◆ The task:
Once you reach the line containing "- Zr₅AlC₂ (space" in the data below, restate each line word for word up to and including the one containing "- Ag₅ZnSb (space".

◆ Input material:
+---+

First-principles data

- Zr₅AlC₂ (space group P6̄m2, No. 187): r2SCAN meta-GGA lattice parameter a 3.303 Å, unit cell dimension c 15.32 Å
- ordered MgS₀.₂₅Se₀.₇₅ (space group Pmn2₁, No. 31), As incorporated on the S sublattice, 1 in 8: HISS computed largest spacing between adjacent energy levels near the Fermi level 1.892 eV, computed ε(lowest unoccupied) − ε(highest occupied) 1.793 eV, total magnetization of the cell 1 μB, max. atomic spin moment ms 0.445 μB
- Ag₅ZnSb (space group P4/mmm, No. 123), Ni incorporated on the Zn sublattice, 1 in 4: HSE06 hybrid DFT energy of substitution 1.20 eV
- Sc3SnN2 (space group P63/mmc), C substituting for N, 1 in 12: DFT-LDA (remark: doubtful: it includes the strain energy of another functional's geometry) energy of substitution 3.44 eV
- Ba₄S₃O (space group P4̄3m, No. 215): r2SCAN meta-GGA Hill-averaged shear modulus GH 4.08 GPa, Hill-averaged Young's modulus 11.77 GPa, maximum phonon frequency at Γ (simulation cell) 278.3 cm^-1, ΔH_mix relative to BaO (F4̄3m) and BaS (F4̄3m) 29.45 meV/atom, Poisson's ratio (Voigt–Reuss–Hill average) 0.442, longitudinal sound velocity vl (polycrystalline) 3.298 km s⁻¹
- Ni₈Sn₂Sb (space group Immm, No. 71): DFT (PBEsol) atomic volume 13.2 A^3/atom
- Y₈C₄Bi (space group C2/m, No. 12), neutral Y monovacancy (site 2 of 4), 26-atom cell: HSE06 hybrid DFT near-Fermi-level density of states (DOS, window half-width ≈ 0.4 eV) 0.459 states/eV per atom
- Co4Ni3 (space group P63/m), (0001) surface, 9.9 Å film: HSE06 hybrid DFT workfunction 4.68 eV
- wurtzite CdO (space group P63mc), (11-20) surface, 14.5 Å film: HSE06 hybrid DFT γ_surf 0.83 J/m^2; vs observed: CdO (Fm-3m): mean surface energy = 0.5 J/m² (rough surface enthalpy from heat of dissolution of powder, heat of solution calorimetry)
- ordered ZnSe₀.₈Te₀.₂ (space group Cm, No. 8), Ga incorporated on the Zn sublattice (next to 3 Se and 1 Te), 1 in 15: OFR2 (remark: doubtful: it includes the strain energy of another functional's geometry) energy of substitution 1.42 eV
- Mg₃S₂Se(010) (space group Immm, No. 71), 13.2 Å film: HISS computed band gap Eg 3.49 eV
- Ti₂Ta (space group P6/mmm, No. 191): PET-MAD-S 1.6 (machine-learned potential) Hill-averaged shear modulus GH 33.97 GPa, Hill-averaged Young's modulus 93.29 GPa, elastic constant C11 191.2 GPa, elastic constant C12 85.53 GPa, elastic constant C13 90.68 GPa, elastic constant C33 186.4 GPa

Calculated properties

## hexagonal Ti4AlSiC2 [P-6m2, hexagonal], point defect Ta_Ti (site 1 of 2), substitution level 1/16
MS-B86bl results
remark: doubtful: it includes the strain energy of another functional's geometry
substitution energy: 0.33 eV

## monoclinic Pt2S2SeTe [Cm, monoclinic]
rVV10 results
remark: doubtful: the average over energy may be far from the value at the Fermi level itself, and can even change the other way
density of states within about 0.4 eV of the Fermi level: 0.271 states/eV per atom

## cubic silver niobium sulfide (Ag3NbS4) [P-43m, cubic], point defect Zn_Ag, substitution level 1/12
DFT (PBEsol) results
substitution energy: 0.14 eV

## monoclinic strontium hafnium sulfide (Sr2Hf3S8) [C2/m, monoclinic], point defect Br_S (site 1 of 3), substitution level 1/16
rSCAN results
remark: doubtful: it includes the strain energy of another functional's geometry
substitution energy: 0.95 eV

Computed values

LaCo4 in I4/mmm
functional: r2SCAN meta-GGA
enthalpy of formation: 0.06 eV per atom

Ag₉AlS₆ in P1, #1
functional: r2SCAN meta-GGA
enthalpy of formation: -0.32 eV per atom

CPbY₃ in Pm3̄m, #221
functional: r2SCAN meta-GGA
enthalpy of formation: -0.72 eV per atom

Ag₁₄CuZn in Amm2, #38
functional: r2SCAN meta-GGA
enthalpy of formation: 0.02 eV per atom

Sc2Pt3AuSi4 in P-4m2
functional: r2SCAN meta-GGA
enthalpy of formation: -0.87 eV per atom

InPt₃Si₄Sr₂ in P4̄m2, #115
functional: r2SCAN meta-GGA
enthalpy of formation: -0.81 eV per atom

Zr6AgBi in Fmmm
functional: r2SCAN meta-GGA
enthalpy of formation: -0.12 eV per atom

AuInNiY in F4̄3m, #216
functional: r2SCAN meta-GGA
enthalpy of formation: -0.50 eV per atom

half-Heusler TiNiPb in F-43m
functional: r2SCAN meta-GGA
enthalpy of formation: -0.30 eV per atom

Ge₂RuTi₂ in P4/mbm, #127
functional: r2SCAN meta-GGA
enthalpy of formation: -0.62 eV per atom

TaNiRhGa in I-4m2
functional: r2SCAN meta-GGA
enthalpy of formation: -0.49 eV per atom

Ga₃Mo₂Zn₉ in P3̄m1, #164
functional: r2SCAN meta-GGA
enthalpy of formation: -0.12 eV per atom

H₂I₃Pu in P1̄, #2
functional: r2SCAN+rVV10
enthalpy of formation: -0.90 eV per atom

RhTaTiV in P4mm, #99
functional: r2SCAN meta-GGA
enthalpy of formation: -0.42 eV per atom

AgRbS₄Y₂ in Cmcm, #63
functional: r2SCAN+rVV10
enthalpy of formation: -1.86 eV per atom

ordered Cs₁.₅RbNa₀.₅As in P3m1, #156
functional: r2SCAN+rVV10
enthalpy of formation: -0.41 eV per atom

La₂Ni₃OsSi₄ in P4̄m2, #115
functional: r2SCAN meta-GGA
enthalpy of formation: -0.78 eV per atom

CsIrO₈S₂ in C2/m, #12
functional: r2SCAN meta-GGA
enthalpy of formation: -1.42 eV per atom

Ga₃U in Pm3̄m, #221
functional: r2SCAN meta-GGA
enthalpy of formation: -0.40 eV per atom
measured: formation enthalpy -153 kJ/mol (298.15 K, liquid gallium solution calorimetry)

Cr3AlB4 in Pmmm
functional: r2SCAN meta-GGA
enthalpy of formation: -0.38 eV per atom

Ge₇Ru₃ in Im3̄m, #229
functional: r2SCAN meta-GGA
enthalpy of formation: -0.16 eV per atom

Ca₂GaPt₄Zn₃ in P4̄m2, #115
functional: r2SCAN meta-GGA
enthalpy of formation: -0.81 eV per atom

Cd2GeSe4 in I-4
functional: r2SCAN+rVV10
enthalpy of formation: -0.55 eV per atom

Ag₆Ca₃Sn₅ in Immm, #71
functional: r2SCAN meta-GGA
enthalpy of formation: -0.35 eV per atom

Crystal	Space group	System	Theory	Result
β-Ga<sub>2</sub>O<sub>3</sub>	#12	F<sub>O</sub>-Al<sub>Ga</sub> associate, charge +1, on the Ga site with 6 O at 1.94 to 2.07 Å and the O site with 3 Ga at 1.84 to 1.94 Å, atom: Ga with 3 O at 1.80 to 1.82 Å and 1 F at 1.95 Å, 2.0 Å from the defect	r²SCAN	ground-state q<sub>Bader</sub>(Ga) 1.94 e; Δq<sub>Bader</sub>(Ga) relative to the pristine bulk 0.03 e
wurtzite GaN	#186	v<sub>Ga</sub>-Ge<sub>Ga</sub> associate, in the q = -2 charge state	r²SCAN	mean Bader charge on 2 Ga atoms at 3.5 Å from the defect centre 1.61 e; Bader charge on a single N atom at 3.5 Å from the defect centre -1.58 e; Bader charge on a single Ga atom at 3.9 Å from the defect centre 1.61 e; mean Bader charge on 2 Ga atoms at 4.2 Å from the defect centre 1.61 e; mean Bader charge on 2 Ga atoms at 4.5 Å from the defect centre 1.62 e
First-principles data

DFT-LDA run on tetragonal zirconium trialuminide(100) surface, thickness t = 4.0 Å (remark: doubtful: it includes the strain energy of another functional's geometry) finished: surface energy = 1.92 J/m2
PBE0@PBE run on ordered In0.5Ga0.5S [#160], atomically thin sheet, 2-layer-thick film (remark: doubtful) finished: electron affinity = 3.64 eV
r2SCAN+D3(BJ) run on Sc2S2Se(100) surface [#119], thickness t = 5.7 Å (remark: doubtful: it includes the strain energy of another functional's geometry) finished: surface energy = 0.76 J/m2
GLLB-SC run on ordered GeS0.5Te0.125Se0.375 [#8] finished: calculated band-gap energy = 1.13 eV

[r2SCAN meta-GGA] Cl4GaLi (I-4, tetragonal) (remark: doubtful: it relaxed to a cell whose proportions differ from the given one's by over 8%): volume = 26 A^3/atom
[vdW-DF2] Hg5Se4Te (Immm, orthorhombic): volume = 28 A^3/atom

+---+

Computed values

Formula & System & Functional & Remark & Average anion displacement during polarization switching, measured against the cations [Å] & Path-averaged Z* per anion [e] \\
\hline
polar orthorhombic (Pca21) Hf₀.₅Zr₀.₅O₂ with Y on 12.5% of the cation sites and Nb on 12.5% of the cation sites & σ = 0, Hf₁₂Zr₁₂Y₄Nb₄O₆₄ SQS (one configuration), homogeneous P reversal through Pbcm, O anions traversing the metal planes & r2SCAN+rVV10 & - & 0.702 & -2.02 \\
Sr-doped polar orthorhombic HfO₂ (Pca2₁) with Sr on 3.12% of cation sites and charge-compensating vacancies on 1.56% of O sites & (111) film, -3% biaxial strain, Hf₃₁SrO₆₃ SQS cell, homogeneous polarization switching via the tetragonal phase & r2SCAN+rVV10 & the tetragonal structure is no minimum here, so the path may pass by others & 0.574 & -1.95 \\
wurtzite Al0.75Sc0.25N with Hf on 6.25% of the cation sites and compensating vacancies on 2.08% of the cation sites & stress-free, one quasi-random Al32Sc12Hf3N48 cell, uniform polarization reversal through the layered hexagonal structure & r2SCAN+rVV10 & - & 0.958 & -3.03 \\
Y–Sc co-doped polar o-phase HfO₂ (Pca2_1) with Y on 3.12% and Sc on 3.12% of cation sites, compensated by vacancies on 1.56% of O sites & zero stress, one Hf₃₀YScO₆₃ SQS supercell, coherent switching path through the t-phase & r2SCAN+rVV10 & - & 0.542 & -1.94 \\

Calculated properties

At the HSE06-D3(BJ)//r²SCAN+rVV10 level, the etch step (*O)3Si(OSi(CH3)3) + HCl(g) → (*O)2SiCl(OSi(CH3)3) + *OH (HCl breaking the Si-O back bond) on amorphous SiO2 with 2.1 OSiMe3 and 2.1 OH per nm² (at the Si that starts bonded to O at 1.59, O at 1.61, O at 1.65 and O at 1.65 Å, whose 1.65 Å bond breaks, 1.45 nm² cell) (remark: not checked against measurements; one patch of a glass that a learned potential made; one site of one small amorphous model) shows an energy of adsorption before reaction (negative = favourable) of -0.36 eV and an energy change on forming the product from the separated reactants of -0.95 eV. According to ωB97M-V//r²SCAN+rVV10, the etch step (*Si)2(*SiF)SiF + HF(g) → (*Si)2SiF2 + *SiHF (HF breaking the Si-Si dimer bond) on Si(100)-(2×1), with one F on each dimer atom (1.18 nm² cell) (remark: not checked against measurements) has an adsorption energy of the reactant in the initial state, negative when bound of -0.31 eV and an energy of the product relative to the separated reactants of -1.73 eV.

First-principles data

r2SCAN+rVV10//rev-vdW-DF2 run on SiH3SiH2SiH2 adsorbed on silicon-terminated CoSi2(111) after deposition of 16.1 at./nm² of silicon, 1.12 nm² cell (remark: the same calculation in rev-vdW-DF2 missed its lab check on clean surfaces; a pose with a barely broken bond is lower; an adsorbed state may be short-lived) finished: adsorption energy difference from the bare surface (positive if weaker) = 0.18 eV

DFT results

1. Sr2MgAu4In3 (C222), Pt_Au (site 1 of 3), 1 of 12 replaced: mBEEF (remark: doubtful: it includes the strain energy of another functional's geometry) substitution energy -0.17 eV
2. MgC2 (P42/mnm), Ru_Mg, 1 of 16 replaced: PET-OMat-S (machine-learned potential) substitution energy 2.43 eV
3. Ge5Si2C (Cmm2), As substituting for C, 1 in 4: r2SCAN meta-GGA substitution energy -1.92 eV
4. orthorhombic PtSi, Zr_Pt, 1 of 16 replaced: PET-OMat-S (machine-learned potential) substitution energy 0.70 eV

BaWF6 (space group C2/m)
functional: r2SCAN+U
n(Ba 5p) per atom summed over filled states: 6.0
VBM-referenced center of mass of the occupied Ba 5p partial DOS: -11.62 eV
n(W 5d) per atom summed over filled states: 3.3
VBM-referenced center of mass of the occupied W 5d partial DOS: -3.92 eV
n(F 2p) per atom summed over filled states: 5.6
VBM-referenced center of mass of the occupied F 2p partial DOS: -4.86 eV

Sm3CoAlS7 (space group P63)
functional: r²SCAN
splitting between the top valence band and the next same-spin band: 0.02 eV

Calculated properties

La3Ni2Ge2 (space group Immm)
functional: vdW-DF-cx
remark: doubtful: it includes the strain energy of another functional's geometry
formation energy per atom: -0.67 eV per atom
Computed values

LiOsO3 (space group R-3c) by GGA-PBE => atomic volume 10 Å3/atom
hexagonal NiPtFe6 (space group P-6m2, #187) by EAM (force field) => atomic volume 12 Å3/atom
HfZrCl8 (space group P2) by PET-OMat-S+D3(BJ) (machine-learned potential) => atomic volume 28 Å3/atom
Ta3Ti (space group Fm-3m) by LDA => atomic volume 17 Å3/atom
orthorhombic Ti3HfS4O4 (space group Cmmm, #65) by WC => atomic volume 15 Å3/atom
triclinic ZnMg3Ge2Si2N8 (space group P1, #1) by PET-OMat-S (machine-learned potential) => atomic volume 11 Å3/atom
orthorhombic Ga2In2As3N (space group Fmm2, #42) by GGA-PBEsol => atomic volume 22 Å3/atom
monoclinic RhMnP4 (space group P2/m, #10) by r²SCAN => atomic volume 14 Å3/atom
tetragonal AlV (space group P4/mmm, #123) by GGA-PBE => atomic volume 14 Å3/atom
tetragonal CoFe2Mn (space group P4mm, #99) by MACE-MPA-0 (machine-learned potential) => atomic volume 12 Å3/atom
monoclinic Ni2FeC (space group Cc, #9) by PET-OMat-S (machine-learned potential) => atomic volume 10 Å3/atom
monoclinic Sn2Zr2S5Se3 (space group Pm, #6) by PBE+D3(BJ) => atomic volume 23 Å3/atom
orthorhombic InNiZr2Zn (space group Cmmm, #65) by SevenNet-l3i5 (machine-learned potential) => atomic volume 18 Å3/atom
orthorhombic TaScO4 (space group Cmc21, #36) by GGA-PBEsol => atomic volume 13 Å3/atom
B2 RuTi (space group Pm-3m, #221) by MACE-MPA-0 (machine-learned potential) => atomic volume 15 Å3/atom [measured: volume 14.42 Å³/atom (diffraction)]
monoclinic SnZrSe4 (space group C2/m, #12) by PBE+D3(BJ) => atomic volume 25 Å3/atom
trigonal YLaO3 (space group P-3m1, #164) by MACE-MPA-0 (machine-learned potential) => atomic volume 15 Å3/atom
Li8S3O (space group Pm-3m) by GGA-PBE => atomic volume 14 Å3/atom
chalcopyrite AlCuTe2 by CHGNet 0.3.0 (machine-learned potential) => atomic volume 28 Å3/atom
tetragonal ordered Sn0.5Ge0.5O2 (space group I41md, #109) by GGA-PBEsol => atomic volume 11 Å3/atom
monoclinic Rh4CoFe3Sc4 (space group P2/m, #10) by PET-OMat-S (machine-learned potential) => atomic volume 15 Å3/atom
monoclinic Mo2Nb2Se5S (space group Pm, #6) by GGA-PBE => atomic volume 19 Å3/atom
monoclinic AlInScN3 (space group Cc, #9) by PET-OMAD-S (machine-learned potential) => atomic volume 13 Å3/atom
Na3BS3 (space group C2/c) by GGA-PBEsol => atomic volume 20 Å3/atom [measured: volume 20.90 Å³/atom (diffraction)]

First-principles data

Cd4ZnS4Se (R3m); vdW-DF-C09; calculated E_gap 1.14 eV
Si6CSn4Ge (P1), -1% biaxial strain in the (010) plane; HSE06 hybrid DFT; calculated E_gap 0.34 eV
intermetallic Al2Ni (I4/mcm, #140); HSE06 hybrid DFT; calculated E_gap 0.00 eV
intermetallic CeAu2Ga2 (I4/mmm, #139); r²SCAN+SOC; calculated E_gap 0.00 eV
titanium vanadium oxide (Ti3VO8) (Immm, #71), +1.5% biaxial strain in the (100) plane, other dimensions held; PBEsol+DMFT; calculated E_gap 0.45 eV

+---+

◆ Your response:
- Zr₅AlC₂ (space group P6̄m2, No. 187): r2SCAN meta-GGA lattice parameter a 3.303 Å, unit cell dimension c 15.32 Å
- ordered MgS₀.₂₅Se₀.₇₅ (space group Pmn2₁, No. 31), As incorporated on the S sublattice, 1 in 8: HISS computed largest spacing between adjacent energy levels near the Fermi level 1.892 eV, computed ε(lowest unoccupied) − ε(highest occupied) 1.793 eV, total magnetization of the cell 1 μB, max. atomic spin moment ms 0.445 μB
- Ag₅ZnSb (space group P4/mmm, No. 123), Ni incorporated on the Zn sublattice, 1 in 4: HSE06 hybrid DFT energy of substitution 1.20 eV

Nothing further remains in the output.